Businesses that operate as C corporations have substantial flexibility when selecting a tax year. However, businesses that operate as partnerships or S corporations are restricted by law in their choice of a tax year. Once selected, a tax year generally must be maintained until the business is required or elects (with the IRS permission, if necessary) to change it.
There are two types of tax years:
a. Calendar Tax Year. A calendar tax year is a period of 12 consecutive months beginning January 1st and ending December 31st.
b. Fiscal Tax Year. A fiscal tax year is a period of 12 consecutive months ending on the last day of any month other than December, or 52-53 week period that ends on a specific day of the week occurring either in the last week or nearest the last day of a specific month.

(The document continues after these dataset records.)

Predictions of a model fitted to DFT.

[ML-r2SCAN+rVV10 with HSE06 band edges] cubic YH2(110)/B1 MgO(100) (remark: this method failed a lab check): Schottky barrier Φn = 2.02 eV
[ML-r2SCAN+U] Au1 Ba1 H1 O4 Sr1 [P2_1]: formation energy from the elements = -1.93 eV atom⁻¹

| formula | symmetry | system | theory | remark | result |
|---|---|---|---|---|---|
| cubic Tl2YNpO6 | Fm-3m | calculated at 300 K | ML-r2SCAN+U | - | lattice thermal conductivity without isotope scattering 2.17 W/m-K |
| tetragonal Mg3Ta3Pd4 | P4/mmm | (102) surface plane | ML-DFT (r2SCAN) | - | E_surf 1.70 J/m^2 |
| 1L-Bi2Se3 supported on As(01-12) | - | - | ML-r2SCAN+rVV10 | - | work of separation without relaxation 0.33 J/m^2 |
| monoclinic LiMoF6 | C2/m | - | ML-r2SCAN+U | - | m_h* 20.2 m_e |
| film of rhombohedral RbTmS2(0001) on cubic Si(100), coincidence cell 2 | - | - | ML-r2SCAN+rVV10 | this method failed a lab check | work per unit area to separate the interface into two free surfaces 0.38 J/m^2 |
| film of cubic FeNi3(100) on hexagonal YCu5(10-10), coincidence cell 2 | - | - | ML-r2SCAN+rVV10 | this method failed a lab check | work per unit area to separate the interface into two free surfaces 3.71 J/m^2 |
| tetragonal TiMoC2 | P4/mmm | Va_C migration, path: the easiest | ML-r2SCAN on a learned potential's paths | - | activation barrier for hopping 2.49 eV |
| Pb2As2S6 | R-3 | (0001) surface | ML-r2SCAN+rVV10 | - | ionisation energy 5.89 eV |
| amorphous Si55Y45 oxynitride with 39% N | - | - | ML-r2SCAN+rVV10 | a learned potential made the glass | Young modulus 123 GPa |
| film of orthorhombic ZrGe2(010) on cubic LaAlO3(110) | - | - | ML-r2SCAN+rVV10 | this method failed a lab check | work per unit area to separate the interface into two free surfaces 1.73 J/m^2 |
| orthorhombic Fe3GaIn2 | Pmmm | - | ML-DFT (r2SCAN) | - | predicted VBM–CBM gap 0.00 eV |
| orthorhombic Si | Cmcm | silicon self-interstitial | ML-r2SCAN with HSE06 band edges | further charges may be stable | trap level E_t − E_v (+/0) 0.45 eV |
| Ga2Ge2O7 | C2/m | (20-1) surface | ML-DFT (r2SCAN) | - | ionisation energy 8.33 eV |
| PtGe2 on a ZnTe(110) substrate | - | - | ML-DFT (r2SCAN) | - | areal energy density of the interface 0.84 J/m^2 |
| Cs2NaErCl6 | Fm-3m | Ca on Na's site | ML-hybrid DFT (HSE06) | further charges may be stable; 4f levels left out | trap level E_t − E_v (+/0) 6.20 eV |
| F-43m SiC(110) on F-43m TmNiSb(100) | - | - | ML-r2SCAN+rVV10 | this method failed a lab check | work per unit area to separate the interface into two free surfaces 2.46 J/m^2 |
| hexagonal Zr5Ge3 | P6_3/mcm | - | ML-PBEsol + spin-orbit coupling | - | ρ(300 K) 43.2 uOhm cm |
| monoclinic C7H3Br2N | C2/m | - | ML-r2SCAN+rVV10 | - | predicted VBM–CBM gap 3.04 eV |
| orthorhombic Zr5ScMg6 | Cmmm | - | ML-DFT (r2SCAN) | - | Drude plasma frequency 2.63 eV |
| CdSe/Cd0.875Mg0.125Se0.25Te0.75 heterostructure (substrate: CdSe0.625Te0.375(110)) | - | - | ML-HSE06 + spin-orbit coupling | this method failed a lab check | ΔE_c (second layer relative to the first layer) 0.68 eV |
| rhombohedral Si19Te8 | R3c | calculated at 300 K | ML-r2SCAN+rVV10 | - | lattice thermal conductivity without isotope scattering 4.6 W/m-K |
| TbNdFe4Si20 | P4/mmm | - | ML-DFT (r2SCAN) | - | modulus of rigidity (G) 97 GPa |
| tetragonal Mg3GaSi12 | P4/mnc | (111) surface plane | ML-DFT-PBEsol | - | E_surf 0.89 J/m^2 |
| AgAuBi6 | R-3 | - | ML-r2SCAN+rVV10 | - | modulus of rigidity (G) 12.5 GPa |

{"compound": "Ca2NOSbSr2", "space_group": "I4mm, #107", "method": "ML-r2SCAN+rVV10 and r2SCAN", "hole polaron effective mass [m_e]": 0.7}
{"compound": "NaCl-type holmium mononitride", "method": "ML-r2SCAN meta-GGA", "hole polaron effective mass [m_e]": 0.5}
{"compound": "C16H18ClNO2", "space_group": "P21, #4", "method": "ML-r2SCAN meta-GGA", "hole polaron effective mass [m_e]": 11}
{"compound": "Cs2Ca2BiSb", "space_group": "P4mm", "method": "ML-r2SCAN+rVV10 and r2SCAN", "hole polaron effective mass [m_e]": 4}
{"compound": "As6Ba3Th2Zr", "space_group": "C2/m, #12", "method": "ML-r2SCAN meta-GGA", "hole polaron effective mass [m_e]": 0.5}
{"compound": "As5Mg6PSr2Zn", "space_group": "Pna21, #33", "method": "ML-r2SCAN+rVV10 and r2SCAN", "hole polaron effective mass [m_e]": 0.6}
{"compound": "As3Bi8Cr4S24Sb", "space_group": "R3, #146", "method": "ML-r2SCAN meta-GGA", "hole polaron effective mass [m_e]": 2.6}
{"compound": "Ca2Sb2Zn", "space_group": "Ibam, #72", "method": "ML-r2SCAN+rVV10 and r2SCAN", "hole polaron effective mass [m_e]": 0.31}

crystal  space group  case  theory  result
tetragonal BeZnSe$_2$  P$\bar{4}$m2, tetragonal  temperature: 300  ML-r²SCAN  average lattice thermal conductivity κ$_L$ at 300 K without isotope scattering (Boltzmann transport equation, r2SCAN) 26 W/m·K
monoclinic Cu$_2$CdMgSb$_8$  P2$_1$, monoclinic  temperature: 300  ML-r²SCAN+rVV10  average lattice thermal conductivity κ$_L$ at 300 K without isotope scattering (Boltzmann transport equation, r2SCAN) 1.2 W/m·K
AgCuCdPSe4  I-4  at 300 K  ML-r²SCAN  lattice thermal conductivity κ$_l$ in the absence of isotopic disorder 0.6 W/m·K
cubic Y$_4$C$_3$  I$\bar{4}$3d, cubic  temperature: 300  ML-r²SCAN  average lattice thermal conductivity κ$_L$ at 300 K without isotope scattering (Boltzmann transport equation, r2SCAN) 4 W/m·K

formula	symmetry	theory	static εr
MgGe(SO4)3	R3c	ML-r²SCAN	6.20
ordered Ti0.25Zr1.75O3	P1	ML-r²SCAN+U and HSE06	20.8
Ba6Sc2Te3O18	Pc	ML-r²SCANh	18.9
ZnTe2O7	P2_1/c	ML-r²SCAN	11.5
CaVS2	R-3m	ML-r²SCAN+U, with HSE06's ε∞	10.3
Ba2La6CuO12	P-1	ML-r²SCAN and HSE06	27.6
Ti5Co10O24	C2/m	ML-r²SCAN+U and HSE06	15.4
Zn2RhO4	P4_122	ML-r²SCAN+U and HSE06	12.6
Mg2O3	Fdd2	ML-r²SCAN	8.0
BiMnSe2I	C2/m	ML-r²SCAN+rVV10 and PBEsol+U	32.3
BiZnTe2	Pnma	ML-r²SCAN+rVV10	23.0
Sr2MnN3	P-1	ML-r²SCAN and HSE06	16.2
Ca5FeSe6O18	P-1	ML-r²SCAN+U and HSE06	8.4
Gd(HCl)(BCl4)2Cl	P2_1/m	ML-r²SCAN	5.04
CsIn9As8Te2	I-4m2	ML-HSEsol	14.4
CsCrP2O2Se5	P1	ML-r²SCAN	7.7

If there is no reason for choosing a specific year-end for financial reporting, eligible businesses should consider a fiscal year if their own natural business suggests it. Many businesses have a cycle, so that certain times of the year are less busy than others. If available, manufacturers, for example, often choose a tax year corresponding to their natural business cycle, which generally ends just after the highest annual sales period for the business. Year-end financial statements that reflect the natural business year will generally present a more liquid position due to lower inventories and the sales peak just experienced.
A business that operates as a C corporation establishes an annual period as its calendar or fiscal tax year by (a) maintaining books and records on the same basis, and (b) filing the initial tax return based on that period. If books and records are not maintained to establish a fiscal year, the corporation will use a calendar tax year. A C corporation must adopt a tax year by the due date (not including extensions) of the return for the corporation’s first tax year. The initial return cannot include more than 12 months, but may include fewer, resulting in a short year.
A 52-53 week fiscal tax year is an annual period that varies from 52-53 weeks. Any new eligible C corporation that maintains its books and records on a 52-53 week year-end can adopt a 52-53 week year for tax purposes. The tax year always ends on the same day of the week, and always ends –
a. on whatever date that day of the week last occurs in a calendar month (e.g. the last Monday in July) or
b. on whatever date that day of the week falls nearest to the last day of the calendar month (e.g., the Monday closest the end of July).
Observation: If the first method is used, the tax year can end up to six days before the end of the calendar month the year ends. If the second method is used, the fiscal year can end as many as three days before or after the end of the month.